Work to be completed:
Which lines of the entries below run from the one holding "Sr₂CdBi₂ [Cmc2₁] was" to the one holding "RbCuF₆ [R3̄] was", inclusive? Set down exactly those lines and no others.

(Dataset records)

_ _ _ _ _ _ _

First-principles data

We ran PBEsol on NiCo2Ga3 in P4/mmm and found that its density ρ is 9.191 g cm⁻³, its mean nearest-neighbor separation is 2.468 Å, its a is 2.784 Å, its cell parameter along the c axis is 8.992 Å and its mean Ni-site bond distance (CN = 12) is 2.591 Å.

Calculated properties

GaAlO$_{3}$ (R3c) ([0001] axis strained uniaxially by +3%) was studied in PBEsol, where its effective mass of electrons equals 0.32 m₀. Ni$_{2}$AlAs (Pmn2$_{1}$) was studied in MACE-MPA-0 (machine-learned potential) (remark: without LO-TO splitting), where its maximum zone-center phonon frequency (no LO-TO splitting) equals 313 cm-1. Within MACE-MPA-0 (machine-learned potential), B2 RuAl (Pm-3m) (-2% biaxial strain in the (001) plane) is found to have a strain energy of 13.98 meV/atom and an average in-plane stress (tensile positive) of -8.275 GPa. Within AM05, SrMg$_{2}$N$_{2}$ (P4mm) is found to have a K$_{0}$ of 76 GPa.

DFT results

loss of the cyclic CCHCHCHCHCH ligand from adsorbed Ru(cyclo-CCHCHCHCHCH) to the Ru(0001) surface, leaving Ru*; rev-vdW-DF2; transition-state Ru–C bond length for the bond being broken: 2.73 Å; rigid-slab imaginary frequency at the first-order saddle point, given as a positive number: 62 1/cm; net Bader charge on the adsorbate in the activated complex: -0.57 e; ZPE(TS) − ZPE(reactant state): -0.04 eV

DFT results

compound & space group & system & measured & method & remark & result \\
\hline
RbCs$_3$Br$_2$I$_2$ (10$\bar{1}$0) surface & R$\bar{3}$m & d$_{slab}$ = 7.4 Å & - & DFT (PBE) & - & ionization energy 4.52 eV \\
Zr3NbC4 & R-3m & S substituting for C (next to 6 Zr), 1 in 16 & - & PET-MAD-S 1.6 (machine-learned potential) & - & energy of substitution -1.08 eV \\
K$_{12}$C$_2$TeSe & P2/m & - & - & DFT (PBEsol) & - & mean Te–neighbor distance (6 nearest neighbors) 3.420 Å \\
SnS2 & I-42d & (110) surface, 13.6 Å film & SnS2 (P-3m1): electron affinity 4.16 eV (single crystal, 300 K, slight surface contamination, possible band bending, XPS and IPES) & PW91 & - & electron affinity 5.00 eV \\
Cr3Te2Se & P-6m2 & (11-20) surface, 7.6 Å film & - & DFT (PBEsol) & - & workfunction 4.30 eV \\
TaTiO$_4$ & P2$_1$/c & - & - & DFT (r2SCAN) & doubtful: it includes the strain energy of another functional's geometry & E$_{form}$ -3.13 eV atom⁻¹ \\
Sn$_2$Bi$_2$AuPt$_3$ & P3m1 & - & - & DFT (PBE) & - & ρ 12.94 g/cm3; mean nearest-neighbour (NN) spacing 2.789 Å; lattice parameter a 4.368 Å; c 11.17 Å; mean Pt–neighbor distance (8 nearest neighbors) 2.838 Å; mean Au–neighbor distance (8 nearest neighbors) 2.930 Å \\
BaGeF6 & R-3m & B substituting for Ge, under +1.6% of biaxial strain in the (0001) plane, 1 in 4 & - & PBE+D3(BJ) & - & total magnetic moment per cell 1 Bohr magnetons; largest atomic spin magnetic moment 0.388 Bohr magnetons \\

First-principles data

Within r2SCAN+rVV10, carbon diselenide (CSe₂) [P4₂/mnm] (at 4.5 GPa) is found to have a lowest ω_opt(Γ) (< 0 if imaginary) of 62.15 cm-1.
Within PET-OMat-S (machine-learned potential), TaWIrCo5 [Amm2] is found to have a lowest ω_opt(Γ) (< 0 if imaginary) of 94.12 cm-1.
Sr₂CdBi₂ [Cmc2₁] was studied in r²SCAN, where its lowest ω_opt(Γ) (< 0 if imaginary) equals 41.64 cm-1.
Within PET-MAD-S 1.6+D3(BJ) (machine-learned potential), carbon dioxide-III is found to have a lowest ω_opt(Γ) (< 0 if imaginary) of 60.39 cm-1.
RbCuF₆ [R3̄] was studied in LDA, where its lowest ω_opt(Γ) (< 0 if imaginary) equals 100.6 cm-1.
Within PET-OMat-S (machine-learned potential), CaCdAl₄Ge₂ [R3̄m] is found to have a lowest ω_opt(Γ) (< 0 if imaginary) of 22.32 cm-1.
Within BEEF-vdW, rubidium hexafluorouranate(IV) (Rb₂UF₆) [P6̄2m] is found to have a lowest ω_opt(Γ) (< 0 if imaginary) of 49.41 cm-1.
BaSrInVO₆ [F4̄3m] was studied in PET-OMat-S (machine-learned potential), where its lowest ω_opt(Γ) (< 0 if imaginary) equals -91.78 cm-1.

Computed values

Within r2SCAN+rVV10, the reaction Si2H6 → SiH2(SiH3)* + H* (opening one of the surface's Si-Ge bonds) on Cl-terminated Si0.5Ge0.5(100)-(2×1) (one Cl per dimer atom) (1.22 nm² periodic slab model) (remark: not checked against measurements; one random arrangement of the alloy) is found to have a reaction energy to the adsorbed products relative to the separated reactants (annealed surface) of 0.24 eV.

First-principles data

Calculations on barium hafnium fluoride (BaHfF₆) [Cmme] with r2SCAN yield a volume of 14.9 Å³ per atom.
With r²SCAN+rVV10, we obtain for Rb2CuInCl6 [Cmcm] a density of 3.67 g/cm³, an energy above competing phases of 31 meV/atom and a cohesive energy of 3.29 eV/atom.
Calculations on barium strontium tin sulfide (BaSrSnS₄) [Ama2] with r²SCAN+rVV10 yield an energy of formation of -1.66 eV per atom.
With PBE, we obtain for Cs5GdTe4 [Pmmn] a volume of 61.8 Å³ per atom.
Calculations on radium osmium oxide (RaOs₂O₆) [P1̄] with r2SCAN yield a volume of 12.9 Å³ per atom.
Calculations on cobalt ruthenium phosphide (CoRuP) [P4/nmm] with r²SCAN+rVV10 yield a density of 9.00 g/cm³, an energy above competing phases of 38 meV/atom, a cohesive energy of 5.55 eV/atom and a states at Fermi level of 0.30 per eV per atom.
Calculations on uranium platinum boride (UPt₂B) [P6₂22] with PBE yield an energy of formation of -0.52 eV per atom.
Calculations on O₆PbSe₂ [P3̄] with r²SCAN+rVV10 yield an energy of formation of -0.84 eV per atom.
With r2SCAN, we obtain for intermetallic Fe₅Al₄ [I4/mmm] an energy of formation of -0.17 eV per atom.
With r2SCAN, we obtain for CKNO [R3m] a volume of 19.8 Å³ per atom.
Calculations on lithium gold carbide (Li₃AuC₄) [C2/m] with r2SCAN yield an energy of formation of 0.10 eV per atom.
With r2SCAN, we obtain for intermetallic V₃Sn [Cmcm] (spin-unpolarized) a volume of 15.3 Å³ per atom. Experimentally, V3Sn (Pm-3n) has a volume of 15.39 Å³/atom (diffraction).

Within derived from a Pourbaix diagram (r2SCAN, with tabulated energies of ions and oxides), Chevrel-phase LaMo₆Se₈ is found to have a maximum Pourbaix decomposition energy per Mo atom at pH 0 from −0.2 to 0.2 V of 1.15 eV.

Within derived from a Pourbaix diagram (r2SCAN, with tabulated energies of ions and oxides), TlMo3S3 in P63/m is found to have a maximum Pourbaix decomposition energy per Mo atom at pH 0 from −0.2 to 0.2 V of 0.96 eV.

_ _ _ _ _ _ _

Solution to this problem:
Sr₂CdBi₂ [Cmc2₁] was studied in r²SCAN, where its lowest ω_opt(Γ) (< 0 if imaginary) equals 41.64 cm-1.
Within PET-MAD-S 1.6+D3(BJ) (machine-learned potential), carbon dioxide-III is found to have a lowest ω_opt(Γ) (< 0 if imaginary) of 60.39 cm-1.
RbCuF₆ [R3̄] was studied in LDA, where its lowest ω_opt(Γ) (< 0 if imaginary) equals 100.6 cm-1.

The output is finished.